In this light, the very simple use of the adeles in Li's paper comes across almost as an insult to the spirit of Connes' approach.

One gets the eerie feeling that Li has a strong subconscious sense of a promising line of attack, but that this has led him into the labyrinth of murky delusion, a frightening place of which there is no need to say more. But if nothing else, the paper has caused a lot of bright people to ponder the mystery that is the rational adeles. In M Theory, since a prime $p$ is pretty well always associated (as logos building blocks) to categorical dimension, even if only to count sets, the adeles must be an $\omega$-categorical construction. There is no problem defining rational numbers or appropriate limits in this setting, so the mystery lies in what it means to tack the real numbers on the end, at the infinite prime.

One nice property of the adeles as an Abelian group is that it is isomorphic to its Pontrjagin (Fourier) dual. Somehow this is analogous to the schizophrenic property of the group $U(1)$ in the full Stone duality setting, enriched to the $n$-category hierarchy setting. Or, as kneemo would put it, a string is secretly a necklace of pearls.

## Thursday, July 03, 2008

### Carbon Beauty II

In the buckyball paper by Singerman and Martin, the genus 70 buckyball curve appears as the $p = 11$ analogue of the Klein surface for $p = 7$. The construction relies on the Hecke group $H5$, generated by

$S: z \mapsto - \frac{1}{z}$
$T: z \mapsto - \frac{1}{z + \phi}$

where $\phi = \frac{1 + \sqrt{5}}{2}$ is the golden ratio. The golden ratio turns up in many places in noncommutative geometry, for example as weights for a quantum groupoid.

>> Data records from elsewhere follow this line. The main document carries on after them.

DFT results

Task: estimate the r2SCAN result for lanthanum nickel silicide (La<sub>3</sub>Ni<sub>4</sub>Si<sub>4</sub>) [No. 71] (r2SCAN structure, axes a < b < c).
Answer: Fermi velocity averaged over the Fermi surface 3.46 ×10⁵ m/s

Task: estimate the r2SCAN result for the hydrogen-hydrogen pair (H<sub>i</sub>–H<sub>i</sub>) in cuprite cuprous oxide (charge 0, C1 symmetry, atom: the defect's H nearest to Cu, with 2 Cu as neighbours) (remark: the structure may be metastable in r2SCAN; the defect has a further local mode, which wasn't calculated).
Answer: maximum eigenvalue of the atom's 3×3 on-site Hessian block (all other atoms frozen) 8.22 eV/Å², intermediate principal value of the onsite force-constant tensor Φ<sub>ii</sub> (all other atoms clamped) 5.72 eV/Å², minimum principal value of the onsite force-constant tensor Φ<sub>ii</sub> (all other atoms clamped) 2.27 eV/Å² and E<sub>ZP</sub>(H) − E<sub>ZP</sub>(D) in the harmonic approximation 63 meV

Task: estimate the LDA result for P-doped wurtzite Al<sub>0.67</sub>Sc<sub>0.33</sub>N (2.08% anion substitution) (stress-free, one quasi-random Al32Sc16PN47 cell, single domain) (remark: not checked against measurements).
Answer: stiffness coefficient C11 304 GPa, stiffness coefficient C12 158 GPa, stiffness coefficient C13 135 GPa, stiffness coefficient C33 195 GPa and stiffness coefficient C44 98 GPa

Task: estimate the PBE0-D3(BJ)//ωB97X-D3(BJ) result for dissociative electron ionisation of an isolated InFI<sub>2</sub> molecule into InFI⁺, atomic iodine and 2 outgoing electrons (remark: not checked against measurements).
Answer: thermochemical threshold at 0 K 10.60 eV

Q: What does CCSD(T)//ωB97X-D3(BJ) give for the reaction ZrF(OH)(g) + e⁻ → ZrF⁺(g) + OH⁻(g) + e⁻ (remark: not checked against measurements; a ground state's spin is unsure)?
A: The thermochemical threshold at 0 K is 10.51 eV.

Task: estimate the PBEsol (partly with r2SCAN force constants) + T-matrix and Boltzmann transport result for V_O in monoclinic hafnium oxide (fourfold O site, charge +2, no free-carrier scattering, 1e20 defects/cm³, averaged over directions) (remark: the same calculation in r2SCAN missed its lab check on dopants that give free carriers; the defect's scattering is probably a little low; the host's anharmonic force constants fit less well than usual; a lower structure may have been missed; this charge state may not be the stable one).
Answer: lattice contribution to thermal conductivity at 300 K including boundary scattering with L<sub>b</sub> = 20 nm 4.50 W/m-K, lattice contribution to thermal conductivity at 300 K including boundary scattering with L<sub>b</sub> = 100 nm 6.66 W/m-K and lattice contribution to thermal conductivity at 300 K including boundary scattering with L<sub>b</sub> = 1000 nm 9.15 W/m-K

Q: What does HSE06 on r2SCAN geometries give for a Zn atom (bonded to 4 O; 2.09 Å from the defect) at an O vacancy holding one H (charge +1; as H on metal; the missing O was bonded to 2 Ga and 2 Zn; nearest metals Ga at 1.8 Å, Zn at 2.1 Å, Ga at 2.4 Å, Zn at 2.6 Å and Ga at 3.4 Å) in amorphous Ga-Zn mixed oxide with a molar Ga-to-Zn ratio of 2:1 (remark: such values missed their lab check; a learned potential made the glass; the sign means little, as η is near 1)?
A: The QCC C_Q for Zn-67 is -30.5 MHz.

Q: What does HSE06 ΔSCF on r2SCAN+rVV10 geometries give for a surface Zn atom (bonded to 3 O, and to N of the adsorbate; 1.5 Å below the adsorbate-free surface's top heavy atom) beside intact adsorbed SiMe3(NMe2) on bare amorphous InGaZnO4 (coverage 0.86 per nm²) (remark: its lab check passed, but had no case like this; one small patch, and a learned potential made the glass)?
A: The Zn 2p3/2 BE shift from the substrate signal is 0.18 eV.

Task: estimate the HISS result for a Si dangling bond (backed by two O and one Ge) with P in place of the Si near the interface of SiO2 on Ge(001) (1.1 Å into the amorphous SiO2 from interface 2) (remark: one site in one model; not checked against measurements).
Answer: passivation reaction energy (negative if exothermic) exchanging atoms with black P and Si (Fermi level at mid-gap of Ge) 1.27 eV

Q: What does binary-encounter-Bethe (BEB) theory on Hartree-Fock orbitals with an ωB97M-V threshold give for gaseous V(O)H (name: hydridooxovanadium) (remark: not checked against measurements; Hartree-Fock's electronic state may differ from DFT's)?
A: The total electron ionization (EI) cross-section maximum is 5.65 Å² and the peak position of the electron-impact ionization cross section is 80 eV.

Q: What does RPA+rSE@PBEsol//r2SCAN+rVV10 give for NH3 adsorbed on fluorinated anatase TiO2(101), with 5.2 terminal F and 5.2 bridging F per nm² (coverage 0.86 per nm², intact) (remark: not checked against measurements)?
A: The adsorbate binding energy E<sub>b</sub> (more negative = stronger binding) is -0.77 eV.

Task: estimate the PBE0-D3(BJ)//ωB97X-D3(BJ) result for the gas-phase DEA reaction TeOCl + e⁻ → TeO + Cl⁻ (remark: not checked against measurements).
Answer: thermochemical threshold at 0 K -0.92 eV

Q: What does r2SCAN+rVV10 give for the reaction Sc(OCH3)* + 2 F* → Sc vacancy + ScF2(OCH3)(g) at a top Sc atom (originally bonded to 5 F) on 5-fold site on the ScF<sub>3</sub>(100) surface (1.62 nm² cell) (remark: not checked against measurements; the vacancy's form may be peculiar to r2SCAN+rVV10)?
A: The desorption energy of the etching product is 5.59 eV.

Task: estimate the r2SCAN ΔSCF on HSE06 geometries result for an Al atom (bonded to 4 O at 1.72 to 1.88 Å; 1.8 Å into the amorphous Al2O3 from the interface) in a stack of Al<sub>2</sub>O<sub>3</sub>-covered, arsenic-terminated In<sub>0.5</sub>Ga<sub>0.5</sub>As(001) (remark: atoms' shifts narrowly missed their lab check; one small model of the interface; the alloy is an ordered stand-in; the frozen core made Al's shifts 12% off in test molecules).
Answer: E<sub>B</sub> − ⟨E<sub>B</sub>⟩ for Al 2p (average taken inside the amorphous Al<sub>2</sub>O<sub>3</sub>) -0.60 eV

Q: What does r2SCAN give for an Cu atom inserted into amorphous ZnSnO<sub>3</sub> (mean over cells' lowest sites) (remark: not checked against measurements; a learned potential made the glass; charge or spin leaves the guest in some cells; a charge between them is left out, as it didn't stay on the guest; inside a band)?
A: The (+/-) level relative to the valence band maximum is 1.29 eV.

Task: estimate the HSE06 on r2SCAN geometries result for an O atom (bonded to 1 In, 1 Ga and 1 Zn at 1.91 to 2.08 Å) in In-Ga-Zn oxide (amorphous, 5:1:6 metal atomic ratio) (defect-free, quenched sample 2) (remark: such values missed their lab check; a learned potential made the glass).
Answer: C_Q(¹⁷O) -3.51 MHz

Note that the modular group is also a Hecke group for $\phi = 1$. By a theorem of Hecke, $H5$ is discrete precisely because $\phi = 2 \textrm{cos} \frac{\pi}{5}$ where 5 is an ordinal. Note that the special phase $\frac{\pi}{5}$ (or double this) also has nice properties in relation to the Jones polynomial, which is universal for quantum computation at a 5th root of unity.

### Riemann Hypothesis

OK, I suppose I must provide a link to the new paper by Xian-Jin Li with the simple title A proof of the Riemann hypothesis. Like many around the blogosphere, I have no intention of trying to decipher it, although the claimed proof, by a well known number theorist, relies heavily on Fourier analysis and ideas from Connes NCG. In other words, it sounds highly promising. Despite the expertise of the author however, my hunch is that there's a flaw, because the claimed proof is mostly standard analysis. However, perhaps flaws in the proof will be easy to iron out using techniques from quantum information theory.

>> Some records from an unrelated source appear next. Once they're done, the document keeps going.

Computed values

At the ωB97X-D3(BJ) level, the gas-phase protolysis Zn(CH3)2 + HCl → Zn(CH3)Cl + CH4 shows a d(Zn-C) for the reacting bond of reactant 1 of 1.94 Å, a Mayer bond order of the reacting Zn-C bond in the first reactant of 1.01, a Hirshfeld charge of Zn in the first reactant of 0.48 e, a r(H-Cl) for the reacting bond of reactant 2 of 1.28 Å and a Mayer bond index for the H-Cl bond that reacts in the second reactant of 0.99.
At the ωB97X-D3(BJ) level, gaseous ZnMe (name: methylzinc) shows an internuclear separation R(Zn–C) of 2.018 Å.
According to ωB97X-D3(BJ), gaseous ZnMe(hmds)⁻ (doublet, anion of: (bis(trimethylsilyl)amido)(methyl)zinc) (remark: the ion is at best metastable) has a distance from central Zn to ligand C of 2.039 Å, an internuclear separation R(Zn–N) of 2.003 Å and a C–Zn–N angle of 119 degrees.
At the ωB97X-D3(BJ) level, the gas-phase reaction Zn(CH₃)₂ + HI → Zn(CH₃)I + CH₄ shows a d(Zn-C) for the reacting bond of reactant 1 of 1.94 Å, a Mayer bond order of the reacting Zn-C bond in the first reactant of 1.01, a Hirshfeld charge of Zn in the first reactant of 0.48 e, a r(H-I) for the reacting bond of reactant 2 of 1.61 Å and a Mayer bond index for the H-I bond that reacts in the second reactant of 0.99.
According to ωB97X-D3(BJ), gaseous Zn(iPr)⁺ (singlet, cation of: isopropylzinc) has a distance from central Zn to ligand C of 2.077 Å.
According to PBE0-D3(BJ), gaseous ZnEt2(OMe2) has a Zn-C internuclear separation (center-ligand) of 1.953 Å, a Zn-O internuclear separation (center-ligand) of 2.468 Å, an IAO partial charge of the central Zn atom of 1.18 e and a net Bader charge on the Zn center of 0.85 e.
At the PBE0-D3(BJ) level, gaseous [ZnEtCl]2 shows a Zn-C internuclear separation (center-ligand) of 1.944 Å, a shortest Zn-Cl bond length (center to ligand) of 2.291 Å, a longest Zn-Cl bond length, centre to ligand of 2.351 Å, an IAO partial charge of the central Zn atom of 1.24 e, a net Bader charge on the Zn center of 0.96 e and an internuclear distance between the central atoms of 3.231 Å.
At the ωB97X-D3(BJ) level, the Zn(CH₃)₂ + HCOOH → Zn(HCOO)(CH₃) + CH₄ TS (protolysis, gas phase) (singlet path) shows a Zn···C separation in the bond undergoing cleavage of 2.11 Å, a breaking-bond Zn-C MBO of 0.63, a H···O separation in the bond undergoing cleavage of 1.21 Å, a breaking-bond H-O MBO of 0.49, a Zn···O separation in the nascent bond of 2.04 Å and a forming-bond Zn-O Mayer BO of 0.41.
According to ωB97X-D3(BJ), the exchange reaction Zn(CH₃)₂(g) + SiH₂Cl₂(g) → Zn(CH₃)Cl(g) + SiH₂ClCH₃(g) has a d(Zn-C) for the reacting bond of reactant 1 of 1.94 Å, a Mayer bond order of the reacting Zn-C bond in the first reactant of 1.01, a Hirshfeld charge of Zn in the first reactant of 0.48 e, a r(Si-Cl) for the reacting bond of reactant 2 of 2.04 Å, a Mayer bond index for the Si-Cl bond that reacts in the second reactant of 1.18 and a Hirshfeld charge at the Si center of the second reactant of 0.35 e.
At the PBE0-D3(BJ) level, gaseous [ZnMe(OH)]2 shows a Zn-C internuclear separation (center-ligand) of 1.931 Å, a Zn-O internuclear separation (center-ligand) of 1.942 Å, an IAO partial charge of the central Zn atom of 1.34 e, a net Bader charge on the Zn center of 1.07 e and an internuclear distance between the central atoms of 3.005 Å.
According to PBE0-D3(BJ), gaseous ZnEt2(OH2) has a Zn-C internuclear separation (center-ligand) of 1.957 Å, a Zn-O internuclear separation (center-ligand) of 2.428 Å, an IAO partial charge of the central Zn atom of 1.19 e and a net Bader charge on the Zn center of 0.85 e.
According to ωB97X-D3(BJ), gaseous ZnEt(SiMe3) (name: ethyl(trimethylsilyl)zinc) has a distance from central Zn to ligand C of 1.969 Å, an internuclear separation R(Zn–Si) of 2.375 Å and a C–Zn–Si angle of 179 degrees.
At the ωB97X-D3(BJ) level, gaseous ZnEt(OSiH3) (name: ethyl(siloxo)zinc) shows a distance from central Zn to ligand C of 1.932 Å, an internuclear separation R(Zn–O) of 1.772 Å and a C–Zn–O angle of 178 degrees.
According to ωB97X-D3(BJ), gaseous ZnMe(O2CH)⁺ (doublet, cation of: (formato)(methyl)zinc) has a distance from central Zn to ligand C of 2.192 Å, a distance from the Zn centre to the nearest ligand O atom of 1.971 Å, a longest center-to-ligand Zn–O distance of 1.976 Å, a smallest C–Zn–O valence angle of 144 degrees, a maximum C-Zn-O angle of 149 degrees and a θ_O-Zn-O of 68 degrees.
At the ωB97X-D3(BJ) level, the saddle point for gas-phase formation of Zn(SiF₂CH₃)(CH₃) from Zn(CH₃)₂ and SiF₂ by insertion (singlet path) shows a Zn···C separation in the bond undergoing cleavage of 2.10 Å, a breaking-bond Zn-C MBO of 0.61, a Zn···Si separation in the nascent bond of 2.37 Å, a forming-bond Zn-Si Mayer BO of 0.71, a Si···C separation in the nascent bond of 2.38 Å and a forming-bond Si-C Mayer BO of 0.49.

Update: Terence Tao believes there is an error in equation (6.9) on page 20. He comments that the Fourier transform really ought not to be this powerful. Given the standard analytical form of Fourier transform used in the claimed proof this would seem a reasonable statement, but perhaps in an $\omega$ categorical framework (where as usual we associate primes $p$ with categorical dimension) this could be modified to obtain a decomposition of the form (6.9).

## Wednesday, July 02, 2008

### Carbon Beauty

In a series of posts on the buckyball trinity, Lieven Le Bruyn gives a link to this paper by P. Martin and D. Singerman on the genus 70 buckyball curve. On page 8 they discuss the familiar Fano geometry of seven points and seven lines, described by a 7 dimensional circulant

1110010
0111001
1011100
0101110
0010111
1001011
1100101

This geometry is embedded in the genus 3 Klein surface. The buckyball curve appears as an embedding space for the $p = 11$ analogue, described by an 11 dimensional circulant

10110100011
11011010001
11101101000
01110110100
00111011010
00011101101
10001110110
01000111011
10100011101
11010001110
01101000111

One guesses that this must somehow be associated to the algebra $E11$, the mathematics of which give the likes of Woit so much confidence that they know more than a lot of very smart string theorists. But in M Theory, we don't care so much about the continuum mathematics, because the physics is actually much simpler than that.